Growing better fortunes in Myanmar

Vegetable gardens are helping families transform their children’s futures

In Myanmar, U Maung Pe is watering his garden. Packed with leafy seasonal crops and veggies, the garden isn’t just a source of pride for the father of two – it’s helping to send his children through school.

While 45-year-old U Maung Pe works hard as a labourer and seasonal farmer, he struggles to earn enough to support his family. Past attempts grow his own food, while fruitful, were not as effective as he’d hoped.

“It turned out good,” he says of the old garden, “but it was not as successful as right now.”

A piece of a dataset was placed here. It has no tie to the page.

Relaxed point defects in SbZn2N3 (Imm2)

Each is one defect in a periodic cell, named by the atoms that it adds and removes. Nearby atoms may have rearranged, and its site needn't be the most stable one. Unless it was free, the lattice is the bulk crystal's, which may come from another functional.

The transformation took place after U Maung Pe attended agricultural training held in his community. Supported by StarKids and facilitated by World Vision, the training taught U Maung Pe essential organic gardening techniques, such as how to use worm castings as fertiliser.

Now, he’s producing more crops than ever.

“The result of worm cast[ings] is amazing – my plants are now bigger in size,” he says. “I’m happy I had the chance to attend the training from World Vision. I now know what the best way is to grow vegetables and how to breed worm cast[ings] for fertiliser.”

World Vision also supported U Maung Pe and his village with seeds and training for growing seasonal crops.

Instead of spending hard-earnt money on vegetables from the market or fertiliser for the garden, U Maung Pe’s family can now save for the future. U Maung Pe is determined to keep gardening for as long as possible to save for his children’s education. He also hopes to share his new skills with others in his village.

U Maung Pe’s wife says home gardening has transformed their family.

“I don’t need to worry anymore about buying vegetables for my chicken. And [there’s] also enough to pack lunch boxes for my children.”

These days, U Maung Pe is growing enough vegetables to feed not just his children, but others in the community.

“It’s more than enough for our family … we can even share the vegetables with the neighbours.”